Answer these short questions using the Q&A with the co-star of Paris 36.
1. In which town did Nora Arnezeder grow up?
2. What is the name of the character she plays in the film?
3. Which song does that character sing on opening night?

[Exercise text — start]

Q&A with the co-star of Paris 36
Mar 31, 2009
Now that 19-year-old actress and singer Nora Arnezeder has earned newcomer awards in France for her performance in the fictional 1930s period film Paris 36, the possibility of one day working with her idols Woody Allen and Quincy Jones seems like less of a stretch. But there is one hero from Arnezeder’s girlhood who will remain elusive to her, no matter how successful she becomes.
“I was really in love with Aladdin,” she confesses. “I wanted to meet him one day, but I realized that I never would, so I was really disappointed.” Arnezeder grew up in Aix-en-Provence, roughly 500 miles south of Paris, so it’s only logical to ask if she ever made the trek to Disneyland Paris. “Yeah, I love it,” she replies. “I’m a child. No, I love it, and I like to watch old Walt Disney movies, and I’m always crying.”
Arnezeder yearns to voice a character in an animated film at some point, but she intends to be particular in choosing her next film role, understanding that Paris 36 was a rare opportunity and that finding a worthy follow-up will take patience. In the film, set in 1936, she plays Douce (Sweetie), an aspiring singer who auditions to perform at the Chansonia, a neighborhood music hall in a working-class district of Paris. Amid worker strikes and mounting support for the left-wing Popular Front, three friends who are former employees of the Chansonia decide to occupy and refurbish it, hoping to stage a hit show that will allow them to buy the theater from the criminal town boss who closed its doors. When the opening-night audience grows restless with their revue, Douce is prompted to sing, and her rendition of “Loin de Paname” (vibrantly captured by cinematographer Tom Stern) is a showstopper.

[Exercise text — finish]
[Material provided — start]

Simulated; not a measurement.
{"formula": "PdGeSeS2", "space_group": "C2/m", "property": "point defect", "of": {"defect": "F on Se's site"}, "method": {"name": "r²SCAN+rVV10 supercell at one k-point, searched from several starting structures in PBEsol, corrected for its size, and set against HSE06's band edges", "program": "VASP 6.6.1, with our DFT code for the band edges and the permittivity, and pydefect 0.10.1 for the correction"}, "notes": ["Charges from +1 to −1 were calculated, in a supercell of 50 atoms whose images lie 10.1 Å apart. There, at one mean-value k-point, away from Γ, VASP relaxed eleven defect structures with PBEsol, and then, with r²SCAN+rVV10, the best at each charge that the defect held. A relaxation stops, often at its first step in the second functional, once it is predicted to gain under 4 meV more in the first or 8 meV in the second, and that gain is counted. One that runs out of steps may have up to 50 meV left. The size correction (after Kumagai and Oba) uses a static permittivity of 6.4 to 11.7 by axis.", "F₂ is taken as no richer than at 1000 K and 1 bar, and all else is at 0 K.", "Only the nearest neighbours are listed, so longer bonds may be left out.", "The remaining notes are on the crystal's structure and ground state.", "The gap in r²SCAN+rVV10 is typically 20 to 30% too narrow, by our tests."], "values": {"host_band_gap_eV": 2.04, "stable_charges": [1, 0, -1], "transition_levels": [{"charges": "+1/0", "above_valence_band_eV": 1.15, "below_conduction_band_eV": 0.89}, {"charges": "0/-1", "above_valence_band_eV": 1.51, "below_conduction_band_eV": 0.53}], "formation_energy_with_fermi_level_at_valence_band_top_eV": {"+1": 0.76, "0": 1.91, "-1": 3.42}, "formation_energy_with_fermi_level_in_mid_gap_eV": 1.78, "growth_for_these_energies": {"favours_the_defect": "most", "chemical_potentials_from_elements_at_0_K_eV": {"F": -3.11, "Se": -0.17}, "in_equilibrium_with": ["solid PdGeS₃ from the Materials Project", "solid PdGeSe₃ from Alexandria", "solid Ge₃F₈ from the Materials Project", "solid PdSe₂ (structure by analogy)", "solid PdGeS (structure by analogy)"]}, "unpaired_electrons": {"+1": 0, "0": 1, "-1": 0}, "capture_of_a_carrier": {"charge_before": 0, "captures": "hole", "zero_phonon_line_eV": 1.15, "relaxation_energy_eV": 0.18, "mean_phonon_energy_meV": 27, "huang_rhys_factor": 6.6, "classical_barrier_to_nonradiative_capture_eV": 1.3, "emission_peak_if_radiative_eV": 0.97, "emission_width_at_300_K_eV": 0.24}}, "structure": {"cell": {"a": 14.324, "b": 3.502, "c": 9.364, "beta": 107.33}, "sites": [["Pd", "4i", 0.1174, 0, 0.4823], ["Ge", "4i", 0.4152, 0, 0.1904], ["Se", "4i", 0.4118, 0, 0.7071], ["S", "4i", 0.1294, 0, 0.9646], ["S", "4i", 0.3251, 0, 0.3476]], "relaxed_in": "r²SCAN+rVV10", "starting_structure": "a calculated one from the Open Quantum Materials Database"}, "ground_state": {"method": "r²SCAN+rVV10", "program": "our DFT code", "energy_above_hull_meV_per_atom": 2, "magnetic_order": "none"}, "notes_on_the_results": {"notes": ["Aligned by the mean electrostatic potential, HSE06's valence-band top lies 0.46 eV below r²SCAN+rVV10's, and its conduction-band bottom 0.34 eV above r²SCAN+rVV10's, whose gap is 1.24 eV with the supercell's settings. Unless it is said below, a deep level stays put while those edges move, so its depth changes by that edge's shift.", "At a charge of +1, it has 1 Ge at 1.91 Å and 2 Pd at 2.33 Å, where Se had 1 Ge at 2.38 Å and 2 Pd at 2.44 Å, and lies 0.9 Å off the site. At a charge of 0, with one unpaired electron and 65% of the atoms' spin on two Pd, it has 1 Ge at 1.85 Å and 2 Pd at 2.44 to 2.48 Å, where Se had 1 Ge at 2.38 Å and 2 Pd at 2.44 Å, and lies 0.9 Å off the site. At a charge of −1, it has 1 Ge at 2.02 Å and 1 Pd at 2.09 Å, where Se had 1 Ge at 2.38 Å and 2 Pd at 2.44 Å (of which 1 Pd is now 2.95 Å away), and lies 0.7 Å off the site, and one Ge atom has moved 0.7 Å towards the defect's site.", "These energies put the crystal 2 meV per atom above its competing phases of other formulas, which is within the functional's error, so it is taken as level with them, which narrows the chemical potentials' range or fixes them.", "At a charge of 0 the defect can capture a hole from the valence-band top, which frees 1.15 eV. The atoms then move, by 2.5 amu^½ Å in mass-weighted distance, and give 0.18 eV to phonons, so the emission peaks at 0.97 eV. Of that relaxation, 0.03 eV is the correction for the cell's size, mostly for the ions' polarisation beyond it. The motion and its forces are only those within the cell. By the forces that set off that motion, the phonons' mean energy is 27 meV, and so the Huang–Rhys factor is 6.6. That makes the band 0.17 eV wide at half its height in the cold, and 0.24 eV at 300 K. The two states' parabolas cross 1.3 eV up, which is the classical barrier to capture without light. Any error in HSE06's gap passes into these energies. Stiff modes rule the phonons' mean energy, so the Huang–Rhys factor is a lower bound. In our tests in GaN, this method's emission peaks were 0.15 to 0.9 eV too low."], "on_the_method": {"known_error": "Twenty donors' levels were 0.15 eV from measured ones on average, but the seven deeper than 0.1 eV were 0.4 off and the worst 1.4; formation energies were 0.5 eV off for Schottky and Frenkel pairs, nearly all in halides, and a like calculation of neutral oxygen vacancies was 0.8 eV off."}}, "run_times": {"this_property": ["Our DFT code, r²SCAN single point, 2 runs (10 atoms): 11 s (60 k-points) and 23 s (225 k-points) on 4 vCPUs (AMD EPYC).", "Our DFT code, r²SCAN single point with band energies (10 atoms, 60 k-points, bands at 104 k-points): 9 s on 16 vCPUs (AMD EPYC).", "Our DFT code, r²SCAN single point with band energies, 2 runs (10 atoms, 60 k-points): 13 s (bands at 26 k-points) and 16 s (bands at 32 k-points) on 4 vCPUs (AMD EPYC).", "Our DFT code, HSE06 single point with band energies (10 atoms, 60 k-points, bands at 5 k-points): 2.2 min on 16 vCPUs (Intel Xeon).", "Our DFT code, r²SCAN single point with band energies (10 atoms, 96 k-points, bands at 4 k-points): 10 s on 4 vCPUs (Intel Xeon).", "Our DFT code, r²SCAN DFPT Γ-point phonons, permittivity and Born charges with their ground state (10 atoms, 60 k-points, further k-points of its own for the field's response): 56 s on 16 vCPUs (Intel Xeon).", "pydefect, finite-size charge corrections, 12 runs: 2 to 3 s each on 4 vCPUs (Intel Xeon), summing to 25 s.", "Its runs, timed or not, include those on the perfect crystal, and any on an element, but not those behind its hull of competing phases."]}}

[Material provided — finish]

**Reply to the exercise:**
1. Aix-en-Provence
2. Douce (Sweetie)
3. “Loin de Paname”